In reducer, iterating through all the records using while loop, each value is split into name and marks and max marks stored in temp variable.
And at the end, the max value and corresponding name pair are returned. e.g. Paul 90.
I tested it on a single node system with more than 1 million records, takes less than 10 sec.

Related

How to find the global average in a large dataset?

I am writing simple mapreduce programs to find the average,smallest number and largest number present in my data(many text files).I guess using a combiner to find the desired stuff for within the numbers processed by a single mapper first would make it more efficient.
However I am concerned about the fact that, in order to be able to find the average, smallest number or largest number we would require the data from all mappers(and hence all combiners) to go to a single reducer, so that we can find universal average, smallest number or largest number .Which in case of larger data sets would be a huge bottleneck.
I am sure there would be some way out to handle this issue in hadoop that I probably can not think of.Can someone please guide me.I have been asked this sort of questions in couple of interviews as well.
Also while running my 'Find Average' mapreduce program I am facing an issue, the only running mapper is taking too long to complete.I have increased the map task time-out as well but it still gets stuck.Whereas with the help of stdout logs I have found that my mapper and combiner are executed smoothly.Hence I am not able to figure out what is causing my mapreduce job to hang.
Averages can be calculated on a stream of data.
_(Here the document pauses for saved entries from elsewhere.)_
Computed values

Task: estimate the hybrid DFT (HSE06) result for Cu₂Pd (space group I4/mmm).
Answer: calculated band gap 0.00 eV

Q: What does BEEF-vdW give for the Mo₅WTa₆(001) surface (space group Immm) (20.3 Å thick)?
A: The calculated band gap is 0.00 eV.

Q: What does hybrid DFT (HSE06) give for the ordered Ba₀.₅Ca₀.₅O(010) surface (space group Pnma) (5.5 Å thick)?
A: The calculated band gap is 2.44 eV.

Task: estimate the hybrid DFT (HSE06) result for Au₂Pt (space group P3̄m1).
Answer: calculated band gap 0.00 eV

Task: estimate the hybrid DFT (HSE06) result for Sn₂Pd₃Sc₂ (space group R3m).
Answer: calculated band gap 0.00 eV

Q: What does hybrid DFT (HSE06) give for Sc2MnGe2 (space group P4/mbm) (remark: not the ground state)?
A: The calculated band gap is 0.00 eV.

Q: What does hybrid DFT (HSE06) give for Cu₂CaAsP (space group P3m1)?
A: The calculated band gap is 0.00 eV.

Q: What does DFT (r2SCAN) give for the AgBSe₂(110) surface (space group I4̄2d) (6.0 Å thick)?
A: The calculated band gap is 1.95 eV.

Simulation summary

Zr₃Au₂ (I4/mmm, no. 139) | PBEsol (remark: without LO-TO splitting) | ω_max(Γ) 209 1/cm
Sn₂HgZn₂Se₅ (R3m, no. 160) | r2SCAN | mass density 5.452 g cm⁻³ | average nearest-neighbor distance ⟨dNN⟩ 2.590 Å | length of lattice vector a 4.050 Å | cell length c 62.00 Å | ⟨dNN⟩ (Sn site, 4-fold coordination) 2.994 Å
C₇H₃IN₄ (P2₁, no. 4) | rVV10 | volume per atom 12.9 Å³/atom; vs expt.: volume 13.22 Å³/atom (100 K, diffraction)
C₆HBr₂N₃O₆ (C2, no. 5), pressurized to 4.5 GPa | r2SCAN+D3(BJ) | softest optical mode frequency at q = 0 (negative if unstable) 52.20 1/cm
MnTi₂Se₄ (C2/m, no. 12), FM configuration | WC | volume per atom 19.3 Å³/atom
Zr3AlO (Cmcm), +1% biaxial strain in the (001) plane | r2SCAN | length of lattice vector a 3.424 Å | b 11.54 Å | cell length c 8.834 Å | mass density 6.024 g cm⁻³ | average nearest-neighbor distance ⟨dNN⟩ 2.411 Å | minimum first-shell distance around Al 2.836 Å
ZrSn (Cmcm, no. 63) | PET-OMat-S (machine-learned potential) | formation energy from the elements -0.46 eV atom⁻¹
MoCoSi4 (R-3m) | r2SCAN | volume per atom 14.1 Å³/atom
Ta₂VS₆ (P3̄1m, no. 162) | rev-vdW-DF2 | mass density 5.982 g cm⁻³ | average nearest-neighbor distance ⟨dNN⟩ 2.417 Å | length of lattice vector a 5.768 Å | cell length c 5.831 Å | ⟨dNN⟩ (V site, 6-fold coordination) 2.406 Å
Cd₆S₂SeTe₃ (Cm, no. 8), biaxially strained by -2% in the (001) plane | evGW0@r2SCAN | theoretical bandgap energy 1.23 eV
HfSeCl₂ (R3m, no. 160) | RPA@r2SCAN | formation energy from the elements -1.14 eV atom⁻¹
molybdenum hemicarbide (Pnma, no. 62) | PBEsol | reflectance at 589 nm 52.23 % | index of refraction at 589 nm 3.617 | index of refraction at 193 nm 1.812
Ca₂Hg₃Cu₂ (C2/m, no. 12) | r2SCAN | volume per atom 21.6 Å³/atom
Zr₃As₄ (I4̄3d, no. 220) | r2SCAN | average DOS within approximately ±0.4 eV of the Fermi level 0.209 states/eV per atom
ScGe₂BiTe₅ (P3m1, no. 156), biaxially strained by -3% in the (0001) plane | r2SCAN+rVV10 | length of lattice vector a 4.104 Å | cell length c 17.62 Å | mass density 6.702 g cm⁻³ | average nearest-neighbor distance ⟨dNN⟩ 2.910 Å | minimum first-shell distance around Bi 2.987 Å | maximum first-shell bond length around bismuth 3.321 Å
Hf₂WPt (P4/mmm, no. 123) | BEEF-vdW | Debye temperature from elastic constants 257.2 K
xenon(IV) fluoride (I4/m, no. 87), pressurized to 8 GPa | rVV10 | volume per atom 12.8 Å³/atom
Rb2Li2ZrS4 (C2) | mBEEF (remark: doubtful: it includes the strain energy of another functional's geometry) | total energy with respect to the C222 configuration with 100% unlike-atom pairs 123.5 meV atom⁻¹
Sr3Li2Zn2Sb4 (P-3m1) | PBEsol | B0 40 GPa
Ba₂SrMgTe₄ (P2/m, no. 10) | r2SCAN | ⟨dNN⟩ (Mg site, 6-fold coordination) 3.168 Å
rock-salt hafnium(III) nitride | rev-vdW-DF2 | volume per atom 11.4 Å³/atom; vs expt.: volume 11.53 Å³/atom (diffraction)
CsRbNiH₄ (I4̄m2, no. 119) | HSE06 | theoretical minimum direct energy gap 2.912 eV
C20H20AsF6O4S12 (P-1), at 1 GPa | rVV10 | average DOS within approximately ±0.4 eV of the Fermi level 0.069 states/eV per atom
dimolybdenum nitride (P4₂/mnm, no. 136) | r2SCAN-L | formation energy from the elements -0.26 eV atom⁻¹; vs expt.: Mo2N (phase not stated): formation enthalpy -19.5 kcal/mol, or -0.282 eV/atom (298.15 K, combustion calorimetry)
Simulation summary

- TiPtO4 in C2/m: r2SCAN+D3(BJ) mean atomic volume 11.6 Å^3/atom
- TaCoNi2 in Amm2: DFT-r2SCAN mean atomic volume 11.9 Å^3/atom
- SrCaRu2O6 in C2/m: DFT-r2SCAN mean atomic volume 11.5 Å^3/atom
- PdRu in P-3m1: DFT-r2SCAN mean atomic volume 14.2 Å^3/atom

DFT results

[rVV10] GeSiC (space group P3m1), neutral C on the Ge site (next to 4 C), 24-atom cell, from the pure elements (remark: doubtful: it includes the strain energy of another functional's geometry): formation energy E_f = 2.54 eV
[PET-MAD-S 1.6 (machine-learned potential)] Be2Ir4GaAl (space group R-3m), neutral Ir vacancy (next to 1 Al, 4 Be and 3 Ga), 32-atom cell, from the pure elements: formation energy E_f = 1.72 eV
[PBE+D3(BJ)] Ba₃SrSi₈ (space group R32), neutral H interstitial, 24-atom cell, from the pure elements (remark: doubtful: it includes the strain energy of another functional's geometry): formation energy E_f = 0.11 eV
[LDA] Pb4SnS5 (space group Immm), neutral S vacancy (site 3 of 3), 30-atom cell, from the pure elements: formation energy E_f = 2.21 eV
[GGA-PBE] Ag₂Al₅ (space group R-3m), neutral N interstitial, 28-atom cell, Ag-rich (remark: doubtful: it includes the strain energy of another functional's geometry): formation energy E_f = -0.74 eV
[GGA-PBEsol] CsBrF4 (space group Immm), neutral Cs vacancy, 24-atom cell, from the pure elements: formation energy E_f = 5.58 eV
[PBE+D3(BJ)] TaSnSe₄ (space group P-3m1), neutral F interstitial, 24-atom cell, from the pure elements: formation energy E_f = -1.58 eV
[GGA-PBEsol] MgTaNbO₆ (space group P-42₁m), neutral Ta on the Mg site, 36-atom cell, from the pure elements (remark: doubtful): formation energy E_f = 1.89 eV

Simulation summary

At the PBEsol + Landauer transport level, the Σ19 (331)[1-10] symmetric tilt grain boundary in rock-salt HfN (remark: the same calculation in r2SCAN missed its lab check on pure metals' clean boundaries) shows an AR of 1.21 fΩ m², a ⟨R⟩, average electron reflection probability of 58.5 % and a Landauer conductance per unit cross-sectional area of 0.4839 ×10¹⁵ S/m². According to scalar-relativistic CCSD(T), an isolated neutral Li–Ca atom pair (lowest electronic state found, relative to the separated-atom limit) (remark: not checked against measurements) has an E_int at R = 0.07 Å of 7773.5 eV, an E_int at R = 0.1 Å of 4625.3 eV, an E_int at R = 0.125 Å of 3269.4 eV, an E_int at R = 0.15 Å of 2435.4 eV, an E_int at R = 0.2 Å of 1495.5 eV and an E_int at R = 0.25 Å of 986.5 eV.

Calculated properties

* IrPt₆CuSi₄ (No. 215): r²SCAN E_f -0.68 eV per atom
* LiSb₃O₈ (No. 71): HSE net magnetization 0.00 μB/atom
* Zr₆RuTe₂ (No. 189): r²SCAN volume 21.7 Å³/atom
* BiPdTe (P63/mmc): r2SCAN+rVV10 volume 24.8 Å³/atom
* La₂BeB₇ (No. 26): r²SCAN net magnetization 0.00 μB/atom
* Fe₂RhO₃(BO₃) (No. 6): r2SCAN+U OH adsorption free energy 0.31 eV
* Mn₃FeAl₂Ta₂N₈ (No. 7): r²SCAN density ρ 6.34 g/cm3, energy relative to competing phases 68 meV per atom, cohesive energy (E_coh) 5.71 eV per atom
* Mo₄PtGaN₂ (No. 10): r²SCAN net magnetization 0.00 μB/atom
* SrMnGe (No. 129): r2SCAN+rVV10 E_f -0.19 eV per atom
* BaLaH3O (P21/m): r2SCAN+rVV10 volume 16.2 Å³/atom
* NdVO₃ (No. 62): r²SCAN volume 11.8 Å³/atom [measured: NdVO3 (Pm-3m): volume = 11.77 Å³/atom (diffraction)]
* CdS (No. 12): r2SCAN+rVV10 volume 27.5 Å³/atom [measured: CdS (F-43m): volume = 24.81 Å³/atom (diffraction)]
First-principles data

[DFT-r2SCAN] Ge1 Rh2 Si1 Y1 (space group I4mm): width of the hyperbolic region = 0.00 eV, average interband contribution to Im(ε) in the 800–2500 nm range = 31
[DFT-r2SCAN] Au6 Li5 Sn1 (space group Immm): width of the hyperbolic region = 0.00 eV, average interband contribution to Im(ε) in the 800–2500 nm range = 56
[DFT-r2SCAN] Ba5 Pt2 Zn5 (space group C2/m): width of the hyperbolic region = 0.00 eV, average interband contribution to Im(ε) in the 800–2500 nm range = 30
[DFT-r2SCAN] In1 Mg4 Pd2 (space group P63/mmc): width of the hyperbolic region = 0.00 eV, average interband contribution to Im(ε) in the 800–2500 nm range = 40
[DFT-r2SCAN] In2 La1 Mg2 (space group I4/mmm): width of the hyperbolic region = 0.00 eV, average interband contribution to Im(ε) in the 800–2500 nm range = 36
[DFT-r2SCAN] Sr3Zn4Sn2 (space group C2/m): width of the hyperbolic region = 0.00 eV, average interband contribution to Im(ε) in the 800–2500 nm range = 23
[DFT-r2SCAN] N1 Pd1 Rh1 Sr2 (space group P4/mmm): width of the hyperbolic region = 0.00 eV, average interband contribution to Im(ε) in the 800–2500 nm range = 20
[DFT-r2SCAN] Al19 Au1 La5 (space group I4mm): width of the hyperbolic region = 0.00 eV, average interband contribution to Im(ε) in the 800–2500 nm range = 48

First-principles data

* β-NaFeO2-type MgN2Sn: r²SCAN+rVV10 shear modulus 66 GPa, Young's modulus 170 GPa
* CaFeV(P2O7)2 [P1]: r²SCAN+U shear modulus 37 GPa, Young's modulus 92 GPa
* defect chalcopyrite In2Te4Zn: r²SCAN+rVV10 shear modulus 18 GPa, Young's modulus 45 GPa
* Li2CdSnSe4 [Pmn21]: r²SCAN+rVV10 shear modulus 13 GPa, Young's modulus 35 GPa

Try holding on to the following:
Current average
Number of elements
This way you'll know how much weight to give to an incoming number as well as a batch of numbers.
Here are a few solutions:
find-running-median-from-a-stream-of-integers
average-of-a-stream-of-numbers
For average, use a single reducer, emitting the same key for all pairs and the values, for which you want to find the average, as value, like that (without a combiner, since average is not associative, i.e., the average of averages is not the global average).
Example:
values in Mapper 1: 1, 2, 3
values in Mapper 2: 5, 10
The average of the values of Mapper 1 is 2 = (1+2+3)/3.
The average of the values of Mapper 2 is 7.5 = (5+10)/2.
The average of the averages is 4.75 = (2+7.5)/2.
The global average is 4.2 = (1+2+3+5+10)/5.
For a more detailed answer, including a tricky solution with a combiner, see my slides (starting from slide 7), inspired from Donald Miner's book "MapReduce Design Patterns".
For the min/max, do the following logic:
Again, you can use a single reducer, with all the mappers emitting the same key always and the value being each of the values that you want to find the min/max.
A combiner (which is the same as the reducer) receives a list of values and emits the local min/max. Then, the single reducer, receives a list of local mins/maxs and emits the global min/max (min and max ARE associative).
In pseudocode:
map (key, value):
emit (1, value);
reduce(key, list<values>): //same are combiner
min = first_value;
for each value
if value <= min
min = value;
emit (key, min);
From Map
Output the Key as NullWrittable and value as (sum of value,count)
In Reducer
Split the value and count
Sum the value and count individually
Find the value of total sum divided by total count
Output the average from reducer.
Logic 2
Create a Writable which can hold count and sum Pass this variable from map and reduce it with single reducer

top-N b values for each a value using mapreduce

I am new to hadoop and have been struggling to write a mapreduce algorithm for finding top N values for each A value. Any help or guide to code implementation would be highly appreciated.
Input data
a,1
a,9
b,3
b,5
a,4
a,7
b,1
output
a 1,4,7,9
b 1,3,5
I believe we should write a Mapper that would read the line, split the values and allow it to be collected by reducer. And once in the reducer we have to do the sorting part.
If the number of values per key is small enough, the simple approach of just having the reducer read all values associated to a given key and output the top N is probably best.
If the number of values per key is large enough that this would be a poor choice, then a composite key is going to work better, and a custom partitioner and comparator will be needed. You'd want to partition based on the natural key (here 'a' or 'b', so that these end up at the same reducer) but with a secondary sort on the value (so that the reducer will see the largest values first).
The secondary sort trick mentioned by cohoz seems to be what you're looking for.
There's a nice guide here, which even has a similar structure to your problem (in the example, the author is seeking to walk over each integer timestamp (1,2,3) in sorted order for each class (a,b,c). You'll simply need to modify the reducer in the example to just walk over the top n items and emit them, then stop.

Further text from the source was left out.